Editorial from Fairbanks Daily News-Miner
Editorial

Most of the controversial “policy riders” on the spending bill for the remainder of the federal fiscal year disappeared in the final negotiations between Congress and the Obama administration late last week. However, one remaining rider is of special interest to Alaska.

The rider blocks a new federal “Wild Lands” program — for a few months at least.

That’s appropriate. The secretly written policy was a disaster for the Obama administration, which did right by ceding ground to congressional opponents. Federal officials should accept the signs and repeal the public land order that established the policy.

Interior Secretary Ken Salazar established the “Wild Lands” policy for the Bureau of Land Management in late December. Salazar’s land order tells the BLM to identify its lands with wilderness characteristics. These lands “shall be managed to protect their wilderness characteristics” — unless BLM decides it’s appropriate to do otherwise, the order states. But even if compromising the lands’ wilderness values is appropriate, the agency must consider ways to minimize the effects.

The BLM manages more than 75 million acres in Alaska, a state with a total land area of about 375 million acres.
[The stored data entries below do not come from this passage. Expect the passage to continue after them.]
Relaxed structures: MgIn2SnAs4

In MgIn2SnAs4, one Mg atom in 5 was replaced by Ag or Bi. All runs used one cell of 40 atoms, in which the atoms and the lattice relaxed.

MgIn2SnAs4 (I-42m), relaxed in r2SCAN (our DFT code):
{"group": "I-42m", "cell": {"a": 6.099, "c": 12.071}, "sites": [["As", "8i", 0.2495, 0.2495, 0.1229], ["In", "4d", 0, 0.5, 0.25], ["Mg", "2a", 0, 0, 0], ["Sn", "2b", 0, 0, 0.5]]}

MgIn2SnAs4 (I-42m), relaxed in PBEsol (our DFT code):
{"group": "I-42m", "cell": {"a": 6.083, "c": 12.036}, "sites": [["As", "8i", 0.2493, 0.2493, 0.1233], ["In", "4d", 0, 0.5, 0.25], ["Mg", "2a", 0, 0, 0], ["Sn", "2b", 0, 0, 0.5]]}

Ag substituting for Mg in MgIn2SnAs4 (I-42m), 1 in 5, relaxed in r2SCAN (our DFT code):
{"group": "I-4", "cell": {"a": 13.648, "c": 12.028}, "sites": [["Ag", "2a", 0, 0, 0], ["As", "8g", 0.0486, 0.3492, 0.6234], ["As", "8g", 0.0495, 0.8519, 0.8804], ["As", "8g", 0.0501, 0.8502, 0.3761], ["As", "8g", 0.0501, 0.35, 0.1229], ["As", "8g", 0.2497, 0.25, 0.3767], ["In", "2c", 0, 0.5, 0.25], ["In", "2d", 0, 0.5, 0.75], ["In", "8g", 0.099, 0.1997, 0.7517], ["In", "8g", 0.1, 0.1988, 0.2484], ["Mg", "8g", 0.1006, 0.7006, 0.4995], ["Sn", "2b", 0, 0, 0.5], ["Sn", "8g", 0.1002, 0.6996, 0.9992]]}

Ag substituting for Mg in MgIn2SnAs4 (I-42m), 1 in 5, relaxed in PBEsol (our DFT code):
{"group": "I-4", "cell": {"a": 13.592, "c": 12.011}, "sites": [["Ag", "2a", 0, 0, 0], ["As", "8g", 0.0488, 0.8541, 0.8804], ["As", "8g", 0.0491, 0.3494, 0.6235], ["As", "8g", 0.0501, 0.3497, 0.1234], ["As", "8g", 0.0501, 0.8498, 0.3759], ["As", "8g", 0.2497, 0.7497, 0.6236], ["In", "2c", 0, 0.5, 0.25], ["In", "2d", 0, 0.5, 0.75], ["In", "8g", 0.0987, 0.1997, 0.7514], ["In", "8g", 0.1003, 0.1985, 0.2488], ["Mg", "8g", 0.1004, 0.7, 0.4995], ["Sn", "2b", 0, 0, 0.5], ["Sn", "8g", 0.1, 0.7008, 0.999]]}

Ag substituting for Mg in MgIn2SnAs4 (I-42m), 1 in 5, relaxed in HSE06 (VASP):
{"group": "I-4", "cell": {"a": 13.612, "c": 12.031}, "sites": [["Ag", "2a", 0, 0, 0], ["As", "8g", 0.049, 0.3495, 0.6232], ["As", "8g", 0.0496, 0.8518, 0.8793], ["As", "8g", 0.0499, 0.3498, 0.1231], ["As", "8g", 0.05, 0.8503, 0.3762], ["As", "8g", 0.2495, 0.7499, 0.123], ["In", "2c", 0, 0.5, 0.25], ["In", "2d", 0, 0.5, 0.75], ["In", "8g", 0.099, 0.1999, 0.7513], ["In", "8g", 0.1004, 0.1989, 0.249], ["Mg", "8g", 0.1006, 0.7004, 0.4996], ["Sn", "2b", 0, 0, 0.5], ["Sn", "8g", 0.0998, 0.7001, 0.9988]]}

Bi substituting for Mg in MgIn2SnAs4 (I-42m), 1 in 5, relaxed in r2SCAN (our DFT code):
{"group": "I-4", "cell": {"a": 13.769, "c": 12.145}, "sites": [["As", "8g", 0.0465, 0.3497, 0.6229], ["As", "8g", 0.05, 0.85, 0.3775], ["As", "8g", 0.0519, 0.3514, 0.1229], ["As", "8g", 0.0534, 0.8375, 0.8665], ["As", "8g", 0.2487, 0.749, 0.1217], ["Bi", "2a", 0, 0, 0], ["In", "2c", 0, 0.5, 0.25], ["In", "2d", 0, 0.5, 0.75], ["In", "8g", 0.0987, 0.2039, 0.2527], ["In", "8g", 0.1043, 0.2017, 0.7466], ["Mg", "8g", 0.1015, 0.7017, 0.5003], ["Sn", "2b", 0, 0, 0.5], ["Sn", "8g", 0.0995, 0.6943, 0.0014]]}

Bi substituting for Mg in MgIn2SnAs4 (I-42m), 1 in 5, relaxed in PBEsol (our DFT code):
{"group": "I-4", "cell": {"a": 13.724, "c": 12.111}, "sites": [["As", "8g", 0.047, 0.3497, 0.6235], ["As", "8g", 0.0499, 0.8497, 0.3774], ["As", "8g", 0.0521, 0.3516, 0.123], ["As", "8g", 0.0532, 0.8382, 0.866], ["As", "8g", 0.2489, 0.2509, 0.378], ["Bi", "2a", 0, 0, 0], ["In", "2c", 0, 0.5, 0.25], ["In", "2d", 0, 0.5, 0.75], ["In", "8g", 0.0985, 0.2041, 0.2526], ["In", "8g", 0.1047, 0.2015, 0.7465], ["Mg", "8g", 0.1011, 0.7016, 0.5007], ["Sn", "2b", 0, 0, 0.5], ["Sn", "8g", 0.0995, 0.6948, 0.0014]]}

Bi substituting for Mg in MgIn2SnAs4 (I-42m), 1 in 5, relaxed in HSE06 (VASP):
{"group": "I-4", "cell": {"a": 13.744, "c": 12.137}, "sites": [["As", "8g", 0.0473, 0.3501, 0.6225], ["As", "8g", 0.0499, 0.8503, 0.3778], ["As", "8g", 0.0514, 0.351, 0.1232], ["As", "8g", 0.0535, 0.8374, 0.8666], ["As", "8g", 0.2486, 0.7493, 0.1215], ["Bi", "2a", 0, 0, 0], ["In", "2c", 0, 0.5, 0.25], ["In", "2d", 0, 0.5, 0.75], ["In", "8g", 0.0988, 0.2037, 0.2532], ["In", "8g", 0.1042, 0.2018, 0.7462], ["Mg", "8g", 0.1013, 0.7013, 0.5], ["Sn", "2b", 0, 0, 0.5], ["Sn", "8g", 0.0995, 0.6949, 0.0017]]}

BLM’s job, in general, is to manage for multiple uses, unless a specific area within its portfolio has been designated for greater protection.

Several BLM areas and river corridors in Alaska have been set aside for extra conservation, but the agency manages no official wilderness in Alaska and much of the agency’s land remains without special designation. Environmental advocates who have the ear of the current administration want that changed.

The new policy does not establish official wilderness. But it creates a baseline assumption that undisturbed BLM lands will be designated as wild land and managed as wilderness. It requires a positive determination by the agency to overturn this assumption.

That assumption creates yet another barrier to transportation and economic enterprise on the public lands in Alaska. The barriers are already substantial. In 1980, Congress blanketed almost half the state with national parks, refuges, forests, preserves, monuments, wild and scenic rivers and conservation and recreation areas.

The federal government should not be allowed to administratively bulk up this blanket with potentially tens of millions of additional acres. Alaska’s lands have all the federal care and comfort they need.